Cisco, at least, could leave those numbers far behind, and Stephenson is close.
Dragons’ pitching coach Tony Fossas knew the two were capable of putting the ball over the plate, but admits – especially with Cisco’s remarkable accuracy – “It’s very rare.
“To see a pitcher go out there repeatedly and throw six innings, at times seven (innings), and walk one or none? I’ve never seen it as a pitching coach. Will I see it again? Probably. But he has the ability to throw three pitches for strikes from the first inning. Hitters on the bench say, ‘We’ve got to swing the bat, and we’ve got to swing the bat early.’”
Stephenson and Cisco come by their scarcity of walks in different ways. Cisco, who can throw in the low 90s, hit corners, always in the strike zone. His grandfather, longtime major league pitching coach Galen Cisco, helped him with that.
Stephenson can throw up to 100 miles an hour, and his breaking pitches are so good, he can throw them out of the strike zone late in the count and get batters to swing. Early in the count, he’ll throw those same pitches for strikes. Later, they look like strikes, forcing errant swings.
A lot of a pitcher’s success is being able to repeat a throwing motion on every pitch, so a hitter can’t determine early what kind of pitch is on the way.
“It’s getting my mechanics sound so I can do that every pitch,” Cisco said. “Whenever you can repeat your delivery well, you throw more strikes. Hopefully, your mechanics are set from working in the bullpen.”
Having Galen Cisco as a grandfather also helps.
“Cisco comes from a breed, and a real good breed,” Fossas said. “I’ve known Galen Cisco since I was a pitcher in Boston. For him (Drew) to do what he’s doing doesn’t really surprise me. He’s got a really nice delivery. He never overthrows the ball.

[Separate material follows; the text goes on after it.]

# Predictions of a model fitted to DFT for known or invented materials (not calculations)

Calculations on an AgMg(110)/rutile-structured SnO2(101) stack with ML-r2SCAN+rVV10 with HSE06 band edges yield an electron barrier of -0.29 eV.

“He wouldn’t care if he threw a 93 or an 89. He’s just trying to pitch and get people out. And he has the ability to throw three pitches for strikes at any count at any time.
“Stephenson keeps his delivery fine and keeps it on a straight line. He has a good ability to throw breaking balls for strikes. And the hitters are swinging at a lot of balls.”
Both pitchers have worked to keep their earned run averages down, with each at 3.32. Stephenson’s record is 5-3; Cisco’s 2-3. Stephenson is clearly the power pitcher of the two, striking out 77, well more than one an inning. Cisco has struck out 56, just under one an inning.
Early on, Stephenson was hit hard when he was hit.
“There’s always those days,” Stephenson said. “You want to get out there and prove that it was a mistake and you can beat the next hitter.
“That’s something you have to deal with. You have to go out with the mentality you’re going to beat them.”
Fossas says Stephenson has been a quick learner.
“The kid (he’s only 20) has been able to process information in a very quiet manner and keep his own identity,” Fossas said. “He took that level of the game very seriously. He’s been able to throw hard by not overthrowing. If he overthrew, I think he could throw over 100. He’s already throwing 100 at times.”
And he’s walking very few. That’s why the games are quicker when Stephenson and Cisco are pitching.